I seem to have been having a whole traunch of conversations recently with friends and colleagues who don't engage with Social as an everyday part of their working lives, it feels like the more Social enters our everyday lives the lack of understanding of the benefits and power of Social are laid bare. It reminds me of a post I reproduced from a NY Times article from way back in 2009

I've been mulling over the idea of the 'defense of twitter' and in the broader sense the 'defense of Socia'l and I think this'll start a number of further enties on and about this subject.  So starting with...

Is twitter corrosive to online marketing?

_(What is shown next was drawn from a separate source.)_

[-9.566, 4.794, -13.64], [-5.237, 1.028, -13.612], [-7.039, 5.444, -13.539], [-7.933, 3.195, -13.478], [-2.6, 3.133, -13.376], [-1.57, 5.323, -13.222], [-13.598, 3.08, -13.233], [-16.296, 1.207, -13.226], [-11.208, 2.999, -13.115], [-6.855, 1.692, -11.844], [-16.485, 4.58, -11.721], [-3.563, 5.512, -11.624], [-8.723, 5.841, -11.613], [-2.004, 1.5, -11.596], [-14.357, 1.523, -11.42], [-12.493, 5.824, -11.354], [-10.614, 1.552, -11.272], [-4.112, 4.514, -9.424], [-8.29, 4.686, -9.406], [-6.283, 2.98, -9.513], [0.0, 4.516, -9.266], [-12.493, 4.584, -9.238], [-2.036, 2.876, -9.303], [-14.527, 2.959, -9.26], [-10.353, 3.12, -9.214], [-4.176, 5.885, -7.306], [-8.277, 5.95, -7.273], [0.002, 5.935, -7.231], [-12.451, 5.953, -7.224], [-6.208, 1.409, -7.354], [-2.097, 1.307, -7.242], [-10.363, 1.376, -7.259], [-14.54, 1.341, -7.23], [-12.462, 4.557, -5.193], [-14.54, 2.96, -5.193], [-8.308, 4.557, -5.193], [-10.385, 2.96, -5.193], [-4.154, 4.557, -5.193], [-6.231, 2.96, -5.193], [-16.617, 4.557, -5.193], [-2.077, 2.96, -5.193], [-12.462, 0.0, -3.116], [-14.54, 1.363, -3.116], [-8.308, 0.0, -3.116], [-10.385, 1.363, -3.116], [-4.154, 0.0, -3.116], [-6.231, 1.363, -3.116], [-16.617, 0.0, -3.116], [-2.077, 1.363, -3.116], [-12.462, 4.557, -1.038], [-14.54, 2.96, -1.038], [-8.308, 4.557, -1.038], [-10.385, 2.96, -1.038], [-4.154, 4.557, -1.038], [-6.231, 2.96, -1.038], [-16.617, 4.557, -1.038], [-2.077, 2.96, -1.038], [-12.462, 0.0, 1.038], [-14.54, 1.363, 1.038], [-8.308, 0.0, 1.038], [-10.385, 1.363, 1.038], [-4.154, 0.0, 1.038], [-6.231, 1.363, 1.038], [-16.617, 0.0, 1.038], [-2.077, 1.363, 1.038], [-12.462, 4.557, 3.116], [-14.54, 2.96, 3.116], [-8.308, 4.557, 3.116], [-10.385, 2.96, 3.116], [-4.154, 4.557, 3.116], [-6.231, 2.96, 3.116], [-16.617, 4.557, 3.116], [-2.077, 2.96, 3.116], [-12.462, 0.0, 5.193], [-14.54, 1.363, 5.193], [-8.308, 0.0, 5.193], [-10.385, 1.363, 5.193], [-4.154, 0.0, 5.193], [-6.231, 1.363, 5.193], [-16.617, 0.0, 5.193], [-2.077, 1.363, 5.193], [-8.341, 4.518, 7.172], [-12.468, 4.515, 7.223], [-16.583, 4.552, 7.267], [-4.145, 4.603, 7.335], [-6.215, 3.015, 7.24], [-10.404, 2.933, 7.285], [-2.07, 3.0, 7.256], [-14.538, 2.91, 7.32], [-8.36, 5.943, 9.143], [-12.402, 5.914, 9.232], [-6.297, 1.368, 9.254], [-16.633, 5.839, 9.396], [-2.045, 1.376, 9.303], [-4.178, 6.016, 9.432], [-10.39, 1.414, 9.403], [-14.503, 1.314, 9.422], [-8.471, 4.405, 11.108], [-12.15, 4.766, 11.484], [-7.062, 2.229, 11.606], [-13.53, 2.356, 11.668], [-2.001, 2.49, 11.677], [-0.36, 4.841, 11.736], [-10.388, 2.385, 11.976], [-4.521, 5.56, 11.926], [-10.151, 4.922, 12.74], [-4.903, 3.209, 13.173], [-11.919, 0.714, 13.275], [-7.754, 5.185, 13.308], [-2.436, 5.167, 13.377], [-0.672, 0.791, 13.371], [-16.161, 3.004, 13.376], [-6.009, 0.799, 13.412], [-13.696, 5.186, 13.437], [-3.448, 1.417, 13.443], [-8.72, 1.384, 13.592], [-14.53, 1.442, 13.741], [-10.131, 6.005, 14.884], [-12.685, 2.212, 14.928], [-1.773, 2.077, 15.024], [-6.152, 4.411, 14.987], [-8.911, 3.779, 14.92], [-11.84, 4.467, 14.922], [-7.123, 2.207, 15.002], [-3.446, 3.741, 15.06], [-14.548, 3.726, 15.063], [-0.773, 4.328, 15.041], [-15.741, 5.955, 15.069], [-4.48, 6.049, 15.139], [-8.943, 1.438, 16.446], [-14.45, 1.462, 16.515], [-10.616, 3.123, 16.49], [-3.396, 1.467, 16.785], [-6.184, 0.779, 16.715], [-11.668, 0.814, 16.634], [-0.696, 0.765, 16.752], [-7.898, 5.101, 16.584], [-5.12, 3.069, 16.686], [-13.384, 5.134, 16.611], [-2.378, 5.064, 16.743], [-16.228, 3.025, 16.662], [-15.508, 6.033, 18.232], [-4.545, 5.996, 18.339], [-9.993, 6.078, 18.244], [-14.48, 3.745, 18.191], [-3.483, 3.747, 18.402], [-8.998, 3.782, 18.248], [-1.715, 2.183, 18.362], [-7.373, 2.127, 18.26], [-12.782, 2.158, 18.213], [-0.623, 4.419, 18.356], [-6.283, 4.405, 18.305], [-11.699, 4.419, 18.252], [-0.554, 0.781, 19.91], [-6.249, 0.789, 19.908], [-11.71, 0.804, 19.855], [-3.455, 1.493, 19.928], [-8.957, 1.445, 19.996], [-14.426, 1.442, 19.889], [-2.334, 5.164, 19.932], [-7.946, 5.068, 19.99], [-13.411, 5.062, 19.913], [-16.07, 3.068, 19.929], [-5.214, 3.066, 19.963], [-10.619, 3.075, 19.918]]}}], "notes_on_the_results": {"notes": ["at electron barriers under 0.17 eV the Fermi level is inside r²SCAN's own conduction band, whose electrons may hold the barrier up", "the search could add or remove atoms at the chemical potentials given, as if from a reservoir, and the interface energy includes what that gained; had the two crystals been their only source, with pure elements left over or the alloy's proportions shifted, the same cells would give 1.22 J/m², or less if those elements reacted in turn", "the calculated gap is 0.2 to 0.4 eV narrower than the measured one"]}, "run_times": ["structure search with the learned potential PET-MAD, 4 runs (152 to 236 atoms): 465 to 678 s each on 16 vCPUs (Intel Xeon).", "r²SCAN relaxation in our DFT code, 2 runs (193 to 236 atoms): 182 to 270 s each on 60 vCPUs (AMD EPYC).", "r²SCAN single point in our DFT code (236 atoms): 2,152 s on 60 vCPUs (Intel Xeon).", "r²SCAN relaxation in our DFT code, 2 runs (152 to 161 atoms): 366 to 832 s each on 16 vCPUs (Intel Xeon).", "r²SCAN single point in our DFT code (152 atoms): 215 s on 16 vCPUs (AMD EPYC).", "r²SCAN single point in our DFT code, 2 runs (161 to 193 atoms): 220 to 317 s each on 60 vCPUs (AMD EPYC, Intel Xeon)."]}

In the past when you did something quite cool and attention-worthy people would reference it on their blogs. But now in the age of Twitter, many people mention your stuff on Twitter. This can be good if they have thousands of Twitter followers, but if most the people mentioning a topic are all in the same small tight knit space then you are only reaching a fraction of a fraction of the potential distribution you would have before the age of Twitter.
  • How many people read every Twitter update from the people they subscribe to? Very few. Since you are in a high volume aggregator the loyalty is nowhere near where it is with traditional blog subscribers.
  • Exciting news quickly falls into the archives due to the rapid nature and high volume of Tweets.
  • If you dominate a channel and keep reaching the same people over and over again that does help provide social proof of value, but after seeing the same message 5 or 10 times it becomes noise.
Worse yet, even though Twitter mentions are organic links and recommendations by highly trusted topical experts, those don't show up on the broader web graph since Google pressured Twitter into adopting nofollow EVERYWHERE, even for user profiles.

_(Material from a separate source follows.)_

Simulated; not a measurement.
{"film": "amorphous Ga–Zn oxide (Ga:Zn = 5:1)", "defect": "a proton", "series": "Protons in whole cells of amorphous In–Ga–Zn oxides, from film to film", "method": "Plane-wave PAW DFT in our DFT code, at the one k-point (¼, ¼, ¼) and at the film's own fixed lattice. r²SCAN found the structures, with the middle of a smooth cutoff at 330 eV in the searches and then at 540 eV. HSE06, DD-PBE0 and HISS are single points at those structures, at 510 eV. DD-PBE0 has 1/ε∞ = 0.309 of exact exchange, by the film's calculated ε∞, and HISS is a double range-separated hybrid. An even number of electrons was relaxed without spin, and then tested for a lower magnetic state in r²SCAN, but not in the hybrids. \"HSE06, relaxed\" has each structure converged again in HSE06. The search alone was at the k-point (½, ½, ½). A site is named by the metals about its O in the perfect film. The proton was relaxed from three starts on every O, and from more on the lower ones, with no anneal of the film. The hydride was relaxed in holes throughout the cell, and again about the lowest. A minimum or a hop wasn't kept if its atoms that move over 0.5 Å are 20 or more, and form a chain across the cell, and so join their own images. A glass can relax for good when it's disturbed. So at low or limiting minima the defect was undone and the film relaxed, and any gain of over 0.05 eV was added back there, and at each minimum that is nearer to that film than to the first. That test can miss a gain, so a low site may still owe some of its depth to one. It can also find a gain that a form hadn't taken, which puts that form too high. At −1, H was also searched throughout the cell as a hydroxyl beside two electrons that metals trap, mostly by drawing two metals together as the O between them made way. That search was at (¼, ¼, ¼), and passed over any form whose undoing left the glass itself lower. Each such form has its own correction for images. It had no hops, so how fast it arises is unknown. Hops between those minima were then tried in rounds, the likeliest to carry the flow first, by nudged elastic bands or from guessed saddles, and each saddle was converged and relaxed down both sides. It gets the lesser of their gains, and lies no lower than either. A converged elastic band also joins its own ends, at its top, and a low one that failed to was run longer, with twice the images. The long-range barrier is the top of the lowest way that was found from a site to its own periodic image, over the cell's lowest site, without the zero-point energy. The diffusivity D is that of one defect in equilibrium on the whole periodic network, as the mean of three axes. The search aims at the lowest way in any direction, so D is often that of one channel, which repeats from cell to cell. Rates are from harmonic transition-state theory with quantum modes, times Skodje and Truhlar's tunnelling 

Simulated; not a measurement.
{"property": "core-level binding energies and their shifts (XPS)", "surface": "hydroxylated monoclinic HfO₂(-111), with 2.3 terminal OH and 2.3 bridging OH per nm²", "species": "Si2Cl6 (hexachlorodisilane), after a reaction on the surface. It is split into Cl5Si2 (bonded to the surface's Hf and O) and Cl (bonded to the surface's Hf). Within the adsorbate 1 Si–Cl bond opened. Within the slab 1 O–H bond opened and 1 O–H bond formed.", "structure_from": "r²SCAN+rVV10 in our DFT code relaxed it, after a search with a learned potential. That search was for the whole adsorbate and met this product on the way, so other products may lie lower, and the barrier to it wasn't calculated. In that functional it lies at -2.89 eV from the clean slab and the free adsorbate.", "series": ["Core levels of the products of the adsorption of Si2Cl6 on hydroxylated crystalline oxides, changing the oxide", "Core levels of the products of the adsorption of Si2Cl6 on hydroxylated HfO₂, changing its form and face", "Core levels of the products of the adsorption of Si2Cl6 on the metals, nitrides and oxides that meet in selective deposition, changing the surface", "Core levels of the products of the adsorption of Si2Cl6 on monoclinic HfO₂(-111), changing how the surface is ended"], "slab": "The slab was cut from the bulk crystal, with 3 trilayers, of which the lowest is held. Water was split on it, at places that were sought with the learned potential PET-MAD and ranked in r²SCAN+rVV10. Its back has the same ending, which is held too. Here its cell has 12 H, 78 O, 36 Hf, 2 Si and 6 Cl in all, on 1.31 nm², which makes 0.76 of the added species per nm². A terminal OH can lean over to bridge two Hf at almost no change of energy, so an adsorbate can move it. On the like face of ZrO₂ every OH is bridging.", "definition": "A binding energy is the energy that takes one electron out of that atom's core shell, with the other electrons relaxed and the nuclei held, as in the main line of an X-ray photoelectron spectrum (XPS). It counts from the clean face's vacuum level, with the substrate's own lines held where they are on the clean face, as spectra are aligned in practice. A measured spectrum counts from the sample's Fermi level, and so lies several eV lower, so it's the distances between the lines here, the substrate's included, that compare with one. A shift is this line less the other, so that a positive one is a higher binding energy. Its initial-state part is the change in the depth of the shell's Kohn–Sham level without a hole, and its final-state part is the rest, which is negative where the hole is better screened. Satellites, multiplets and vibrations are left out.", "method": "Plane-wave PAW DFT in VASP 6.6.1, in r²SCAN, HSE06 and PBEsol, all on that one structure, with a cutoff of 450 eV, real-space projectors, Gaussian smearing of 0.05 eV, the Γ point, and the Coulomb kernel cut off across the vacuum. The PAW files are H, O, Hf_sv_GW, Si_GW and Cl_GW. Each energy is the difference of two self-consistent total energies, with and without the hole (ΔSCF). The hole is spherical and has no spin, and the rest of the core is frozen. The runs have no spin. The electron leaves the slab. Our own classical correction turns the thin slab, with a hole in every cell, into a thick solid with one hole. It treats the hole as a charge in a layered dielectric (after Komsa and Pasquarello, Phys. Rev. Lett. 110, 095505, 2013), whose permittivity is the slab's own answer to a field in r²SCAN. With a hole the bands' fillings are held, with few or no empty bands, so VASP's warnings of too few bands and of their order are expected. The energy is minimised until a step gains under 3 meV, or for at most 16 steps (twice, if those still gain over 30), in PBEsol from the ground state's orbitals, and then in each other functional from the last one's. That aims at the state which grows out of the ground state, though where the hole pulls an empty level down, electrons can drift into it. Charges are Bader's, from critic2, and count the hole's own. They're only a rough guide to a shift, since a hole makes its atom's basin swell, and the border between two atoms of one element moves easily. So a species' gain of Bader electrons overstates what the hole draws from the slab, most of all where its atom is bonded to the surface. A bond here is a distance within about 0.4 Å of the sum of two covalent radii.", "scale": "The calculation gives only differences, so each functional is made to match one measured line of each element, which no shift depends on: Si 2p3/2 at 107.1 eV in SiH4 gas (our estimate from the 107.3 eV that Ozaki et al., 2016 give for Si 2p, which we take for the doublet's centre); Cl 2p3/2 at 207.39 eV in HCl gas (as given by Beach, 1985); Hf 4f7/2 at 14.2 eV from the Fermi level in hafnium (as given by the X-Ray Data Booklet), with HSE06 made to match r²SCAN on HfCl4 gas instead; O 1s at 539.9 eV in H2O gas (as given by Ozaki et al., 2016).", "known_errors": "Our lab check was on OH, water and small molecules on oxides, half of them on TiO₂, and OH on GaN. r²SCAN missed 14 measured shifts between two lines of one element in one sample by 0.30 eV on average, or 11% of their mean size (HSE06 by 0.31 eV and PBEsol by 0.29 eV), and by 1.1 at most, and had the right sign in 14 of the 14 of 0.2 eV or more. It missed 5 distances between lines of unlike elements by 0.28 eV on average, or 0.14% (HSE06 by 0.23 eV and PBEsol by 0.45 eV), and by 0.5 at most. That met our own marks. It had no case like this one, with such a species on this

Is Twitter a nice complimentary channel that can add exposure to your launch? Absolutely. But if the conversation does not leave Twitter.com then it has quite limited value in a search-driven Google-centric web. And that limited value is even less if you don't already have thousands of Twitter followers. The "make money on Twitter" ebooks will be coming out soon, but other than the ebook authors, I doubt anyone will make much money from it (unless customer feedback helps them create new product lines).

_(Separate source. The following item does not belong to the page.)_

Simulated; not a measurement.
{"material": "Cr(110) on CoSi(001) (FeSi structure)", "family": "metal films on ceramics with which they would react", "design": {"metal": "Cr(110)", "substrate": "CoSi(001)"}, "interface": "Cr(110) on CoSi(001) (FeSi structure)", "metal_structure": "bcc", "model": "A clean film on a clean face, at 0 K. It is strained to a common cell with at least six of its atoms to a layer, and never to a smaller one or a multiple of that, even where the two lattices match, so it usually meets the face at many different sites. The work of adhesion is the work to part them, or twice the metal's surface energy if that is less. The contact angle follows from it by the Young–Dupré equation.", "method": "r²SCAN+rVV10 with PAW at 450 eV, in our DFT code. The learned potential PET-MAD searched for the face's reconstruction and the film's placing, and DFT relaxed the lowest that it found, with the ceramic's lower half held and the film's outer layers rigid. There is no dipole correction. Each material's crystal and surface energy, and an insulator's band edges, were calculated once beforehand, and aren't among this design's timed runs.", "check_against_measurements": {"summary": "This method failed its check. On 45 pairs that would react, changes in the work of adhesion were 1.3 J/m² from those of liquid drops, mostly read at second hand, where 0.45 was allowed and predicting none gives 0.94. Under half of the large changes had the right sign. The drops' works were divided by 0.78, for temperature. A real drop lies on the products of its reaction, while this film lies on the unreacted crystal. The angle was not scored, and the height and any barrier are unchecked.", "properties": {}}, "warnings": ["This method makes chromium far too magnetic, with 2.4 to 2.8 μB inside test films and a lattice constant of 2.945 Å in our DFT code, and 2.7 μB and 2.950 Å for the crystal in VASP, against a measured 0.62 μB and 2.884 Å (as quoted by Harris-Lee et al. 2021, arXiv:2103.02532). Held nonmagnetic, in cells of other strains, its surface energy was a quarter higher, and its work to part about 0.1 J/m² higher on three oxides and 1.0 higher on one nitride. So its values needn't be real chromium's.", "The pair was screened for reactions by a potential with no spin, which can miss this metal's."], "caution": "Some of these results are doubtful; see the notes after them.", "work_of_adhesion_J_per_m2": 3.78, "work_to_part_J_per_m2": 3.78, "work_to_part_before_sides_relax_J_per_m2": 4.13, "work_to_part_by_PET_MAD_J_per_m2": 4.33, "given_back_as_sides_relax_J_per_m2": {"film": 0.14, "ceramic": 0.21}, "contact_angle_degrees": 78, "metal_surface_energy_J_per_m2": 3.13, "ceramic_surface_energy_mean_of_both_faces_J_per_m2": 2.4, "first_layer_above_highest_ceramic_atom_angstrom": 1.91, "first_layer_to_nearest_ceramic_atom": {"Cr–Co": {"least_angstrom": 2.26, "mean_angstrom": 2.62, "film_atoms": 12, "film_atoms_near_the_least": 5, "near_means_within_angstrom": 0.35}, "Cr–Si": {"least_angstrom": 2.35, "mean_angstrom": 2.57, "film_atoms": 12, "film_atoms_near_the_least": 10, "near_means_within_angstrom": 0.35}}, "in_the_top_angstrom_of_a_cell_of_the_bare_face": "2 Si and 2 Co", "area_angstrom2": 76.6, "film_principal_strains": [0.0506, -0.0095], "angle_as_laid_between_film_shortest_in_plane_bond_and_face_shortest_repeat_degrees": 8.1, "k_mesh": [4, 2, 1], "crystals": ["CoSi is indexed in P213, with a = 4.376 Å, as DFT relaxed it. It started from the Crystallography Open Database's entry 1010036, which PET-MAD relaxed first."], "structure_relaxed_by_PET_MAD": {"cell_angstrom": [[4.376, 4.376, 0.0], [-8.751, 8.751, 0.0], [0.0, 0.0, 26.118]], "elements": ["Co", "Co", "Co", "Co", "Si", "Si", "Si", "Si", "Si", "Si", "Si", "Si", "Co", "Co", "Co", "Co", "Co", "Co", "Co", "Co", "Si", "Si", "Si", "Si", "Si", "Si", "Si", "Si", "Co", "Co", "Co", "Co", "Co", "Co", "Co", "Co", "Si", "Si", "Si", "Si", "Si", "Si", "Si", "Si", "Co", "Co", "Co", "Co", "Co", "Co", "Co", "Co", "Si", "Si", "Si", "Si", "Si", "Si", "Si", "Si", "Co", "Co", "Co", "Co", "Cr", "Cr", "Cr", "Cr", "Cr", "Cr", "Cr", "Cr", "Cr", "Cr", "Cr", "Cr", "Cr", "Cr", "Cr", "Cr", "Cr", "Cr", "Cr", "Cr", "Cr", "Cr", "Cr", "Cr", "Cr", "Cr", "Cr", "Cr", "Cr", "Cr", "Cr", "Cr", "Cr", "Cr", "Cr", "Cr", "Cr", "Cr", "Cr", "Cr", "Cr", "Cr", "Cr", "Cr", "Cr", "Cr", "Cr", "Cr"], "positions_angstrom": [[-0.494, 6.984, 5.547], [-4.87, 6.984, 5.547], [-4.87, 11.359, 5.547], [-0.494, 2.608, 5.547], [-2.69, 6.176, 5.5], [-2.69, 10.552, 5.5], [1.685, 1.8, 5.5], [1.685, 6.176, 5.5], [-0.43, 4.792, 6.126], [-0.43, 9.167, 6.126], [-4.805, 9.167, 6.126], [3.946, 4.792, 6.126], [-2.654, 8.328, 6.346], [-7.03, 8.328, 6.346], [1.721, 3.952, 6.346], [-2.654, 3.952, 6.346], [-1.749, 6.091, 7.622], [-1.749, 10.467, 7.622], [-6.125, 10.467, 7.622], [2.627, 6.091, 7.622], [-3.975, 6.967, 7.635], [-3.975, 11.342, 7.635], [0.401, 2.591, 7.635], [0.401, 6.967, 7.635], [-1.778, 8.342, 8.458], [-6.154, 8.342, 8.458], [2.598, 3.966, 8.458], [-1.778, 3.966, 8.458], [-3.92, 4.831, 8.503], [-3.92, 9.207, 8.503], [0.456, 0.456, 8.503], [0.456, 4.831, 8.503], [-0.476, 7.024, 9.758], [-4.854, 7.038, 9.798], [-4.857, 11.395, 9.752], [-0.457, 2.629, 9.737], [-2.619, 6.162, 9.85], [-2.616, 10.531, 9.923], [1.773, 1.745, 9.881], [1.781, 6.12, 9.795], [-0.445, 4.769, 10.591], [-4.783, 4.816, 10.636], [-4.76, 9.176, 10.672], [-0.399, 0.36, 10.658], [-2.616, 8.28, 10.707], [-7.036, 8.262, 10.778], [1.687, 3.872, 10.701], [-2.622, 3.888, 10.594], [-1.709, 6.131, 11.984], [-6.017, 6.15, 12.106], [-6.033, 10.522, 12.022], [-1.724, 1.696, 11.876], [-3.86, 6.954, 12.251], [-3.898, 11.352, 12.681], [0.437, 2.625, 12.316], [0.436, 6.979, 11.96], [-1.537, 8.343, 12.83], [-6.085, 8.474, 12.866], [2.524, 3.991, 12.818], [-1.717, 3.785, 12.691], [-3.748, 4.742, 12.728], [-3.795, 9.101, 12.83], [-8.39, 9.223, 12.872], [0.368, 4.885, 12.731], [-0.132, 9.398, 14.772], [3.137, 6.404, 14.58], [-2.852, 12.208, 14.814], [2.005, 11.462, 14.639], [5.332, 8.565, 14.785], [-0.667, 14.468, 14.709], [-0.384, 11.851, 14.686], [2.748, 9.239, 14.705], [5.787, 6.185, 14.652], [-2.488, 9.813, 14.728], [0.636, 6.945, 14.52], [3.561, 3.897, 14.875], [-1.377, 10.827, 16.677], [1.579, 7.947, 16.51], [4.514, 5.049, 16.633], [0.827, 13.013, 16.618], [3.797, 10.173, 16.527], [6.695, 7.191, 16.662], [1.14, 10.437, 16.598], [4.098, 7.544, 16.534], [-1.724, 13.383, 16.622], [-1.05, 8.216, 16.582], [1.955, 5.412, 16.558], [-3.926, 11.139, 16.674], [0.101, 9.377, 18.536], [3.018, 6.46, 18.536], [-2.816, 12.294, 18.536], [2.289, 11.565, 18.536], [5.206, 8.648, 18.536], [-0.628, 14.482, 18.536], [-0.263, 11.93, 18.536], [2.654, 9.012, 18.536], [5.571, 6.095, 18.536], [-2.451, 9.742, 18.536], [0.466, 6.825, 18.536], [3.383, 3.908, 18.536], [-1.357, 10.836, 20.618], [1.56, 7.918, 20.618], [4.477, 5.001, 20.618], [0.831, 13.023, 20.618], [3.748, 10.106, 20.618], [6.665, 7.189, 20.618], [1.195, 10.471, 20.618], [4.112, 7.554, 20.618], [-1.722, 13.388, 20.618], [-0.992, 8.283, 20.618], [1.925, 5.366, 20.618], [-3.91, 11.2, 20.618]]}, "structure_relaxed_by_DFT": {"cell_angstrom": [[4.376, 4.376, 0.0], [-8.751, 8.751, 0.0], [0.0, 0.0, 26.118]], "elements": ["Co", "Co", "Co", "Co", "Si", "Si", "Si", "Si", "Si", "Si", "Si", "Si", "Co", "Co", "Co", "Co", "Co", "Co", "Co", "Co", "Si", "Si", "Si", "Si", "Si", "Si", "Si", "Si", "Co", "Co", "Co", "Co", "Co", "Co", "Co", "Co", "Si", "Si", "Si", "Si", "Si", "Si", "Si", "Si", "Co", "Co", "Co", "Co", "Co", "Co", "Co", "Co", "Si", "Si", "Si", "Si", "Si", "Si", "Si", "Si", "Co", "Co", "Co", "Co", "Cr", "Cr", "Cr", "Cr", "Cr", "Cr", "Cr", "Cr", "Cr", "Cr", "Cr", "Cr", "Cr", "Cr", "Cr", "Cr", "Cr", "Cr", "Cr", "Cr", "Cr", "Cr", "Cr", "Cr", "Cr", "Cr", "Cr", "Cr", "Cr", "Cr", "Cr", "Cr", "Cr", "Cr", "Cr", "Cr", "Cr", "Cr", "Cr", "Cr", "Cr", "Cr", "Cr", "Cr", "Cr", "Cr", "Cr", "Cr"], "positions_angstrom": [[-0.494, 6.984, 5.547], [-4.87, 6.984, 5.547], [-4.87, 11.359, 5.547], [-0.494, 2.608, 5.547], [-2.69, 6.176, 5.5], [-2.69, 10.552, 5.5], [1.685, 1.8, 5.5], [1.685, 6.176, 5.5], [-0.43, 4.792, 6.126], [-0.43, 9.167, 6.126], [-4.805, 9.167, 6.126], [3.946, 4.792, 6.126], [-2.654, 8.328, 6.346], [-7.03, 8.328, 6.346], [1.721, 3.952, 6.346], [-2.654, 3.952, 6.346], [-1.749, 6.091, 7.622], [-1.749, 10.467, 7.622], [-6.125, 10.467, 7.622], [2.627, 6.091, 7.622], [-3.975, 6.967, 7.635], [-3.975, 11.342, 7.635], [0.401, 2.591, 7.635], [0.401, 6.967, 7.635], [-1.778, 8.342, 8.458], [-6.154, 8.342, 8.458], [2.598, 3.966, 8.458], [-1.778, 3.966, 8.458], [-3.92, 4.831, 8.503], [-3.92, 9.207, 8.503], [0.456, 0.456, 8.503], [0.456, 4.831, 8.503], [-0.485, 7.042, 9.784], [-4.864, 7.047, 9.811], [-4.846, 11.395, 9.761], [-0.442, 2.649, 9.77], [-2.626, 6.17, 9.864], [-2.629, 10.528, 9.919], [1.779, 1.75, 9.907], [1.775, 6.137, 9.807], [-0.442, 4.801, 10.605], [-4.777, 4.816, 10.656], [-4.768, 9.183, 10.704], [-0.402, 0.353, 10.678], [-2.634, 8.286, 10.724], [-7.048, 8.255, 10.795], [1.692, 3.888, 10.702], [-2.629, 3.906, 10.591], [-1.715, 6.178, 12.006], [-6.051, 6.131, 12.054], [-6.049, 10.495, 12.085], [-1.714, 1.708, 11.882], [-3.9, 6.952, 12.258], [-3.916, 11.35, 12.695], [0.447, 2.612, 12.277], [0.44, 6.993, 11.991], [-1.523, 8.38, 12.84], [-6.074, 8.422, 12.894], [2.513, 4.011, 12.845], [-1.679, 3.839, 12.638], [-3.718, 4.751, 12.758], [-3.814, 9.095, 12.866], [-8.363, 9.199, 12.901], [0.38, 4.893, 12.732], [-0.051, 9.459, 14.879], [3.15, 6.426, 14.593], [-2.835, 12.297, 14.964], [2.076, 11.55, 14.765], [5.363, 8.634, 14.921], [-0.638, 14.497, 14.829], [-0.37, 11.946, 14.827], [2.706, 9.148, 14.8], [5.709, 6.154, 14.784], [-2.495, 9.814, 14.839], [0.455, 6.903, 14.611], [3.504, 3.864, 14.977], [-1.383, 10.858, 16.961], [1.561, 7.944, 16.831], [4.487, 5.05, 16.924], [0.806, 13.041, 16.906], [3.746, 10.15, 16.865], [6.685, 7.196, 16.961], [1.164, 10.491, 16.9], [4.124, 7.581, 16.871], [-1.723, 13.413, 16.941], [-1.022, 8.294, 16.878], [1.941, 5.417, 16.876], [-3.907, 11.202, 16.969], [0.098, 9.4, 18.995], [3.016, 6.483, 18.995], [-2.819, 12.317, 18.995], [2.286, 11.588, 18.995], [5.203, 8.671, 18.995], [-0.631, 14.505, 18.995], [-0.266, 11.952, 18.995], [2.651, 9.035, 18.995], [5.568, 6.118, 18.995], [-2.454, 9.765, 18.995], [0.463, 6.848, 18.995], [3.38, 3.93, 18.995], [-1.36, 10.859, 21.078], [1.557, 7.941, 21.078], [4.474, 5.024, 21.078], [0.828, 13.046, 21.078], [3.745, 10.129, 21.078], [6.662, 7.212, 21.078], [1.192, 10.494, 21.078], [4.11, 7.577, 21.078], [-1.725, 13.411, 21.078], [-0.996, 8.306, 21.078], [1.922, 5.389, 21.078], [-3.913, 11.223, 21.078]]}, "notes_on_the_results": {"warnings": ["Some of the ceramic's atoms have moments in the joined cell, so its bare slab was relaxed with spin too, from those moments. That lowered it by 0.20 J/m², with moments that ended at up to 0.92 μB. The work to part allows for this, though only roughly, since the two cells' moments needn't be arranged alike. The ceramic's surface energy doesn't.", "By PET-MAD's energies of known phases, these two would react, by 0.04 eV an atom. This is their contact before any new phase has grown."]}, "run_times": ["search of a film's placings with PET-MAD (112 atoms): 70 s on 16 vCPUs (Intel Xeon).", "r²SCAN+rVV10 relaxation of a slab in our DFT code (112 atoms): 4,692 s on 60 vCPUs (AMD EPYC).", "r²SCAN+rVV10 relaxation of a slab in our DFT code, 6 runs (48 to 64 atoms): 54 to 1,770 s each on 16 vCPUs (AMD EPYC, Intel Xeon)."]}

In 2006, a popular blog post or piece of content would generate a remarkable amount of blogging activity. It wasn't uncommon for a few hundred small & mid-size blogs & news sites to pick up a story, add their thoughts and create links. Today, even very popular pieces of content in the technology sphere are lucky to have two dozen blogs and traditional websites write about them. What's happened?
  • Blogging has become less about sharing with your network and more about building up your own importance/business, so linking and covering the works of your peers, unless it gets you something, has limited viability. Bloggers are more professional, more self-focused and find less value in linking to/covering what others produce.
  • Blogging, at least in the "bleeding edge" technology fields (social media, SEO, webdev, etc.), is not as popular as it once was. While this might be a hard argument to make, there's certainly some circumstantial evidence - just look at any list of SEO blogs and there is an undeniably smaller amount of content being produced by many of these folks.
  • Twitter is cannibalizing blogging. People who previously might have blogged about a site/news article/clever piece of linkbait are simply tweeting it, and save their blog posts for more comprehensive essays and broader subjects.
This last one is fascinating to me, and carries some interesting connotations. If the trend is real, and continues, it seems very likely to me that the search engines will need to start relying on Twitter's tweet graph, particularly for "new" information and content?
  • Twitter, and sites that aggregate data from it, like Tweetmeme, actually expose content before social voting sites like Digg, Reddit or Hacker News
  • It can be 12-24 hours between when content is first "tweeted" vs. when it earns its first external link
  • Many pieces of "throwaway" content (a quick, funny image, post or video) will earn virtually no links, even if hundreds of people have shared them on Twitter
I think it's way too early to determine if this trend is real or if it will continue, but the SEO industry has been talking for years about when the engines might start to evolve beyond link analysis. This is one of the first credible expansions I've seen.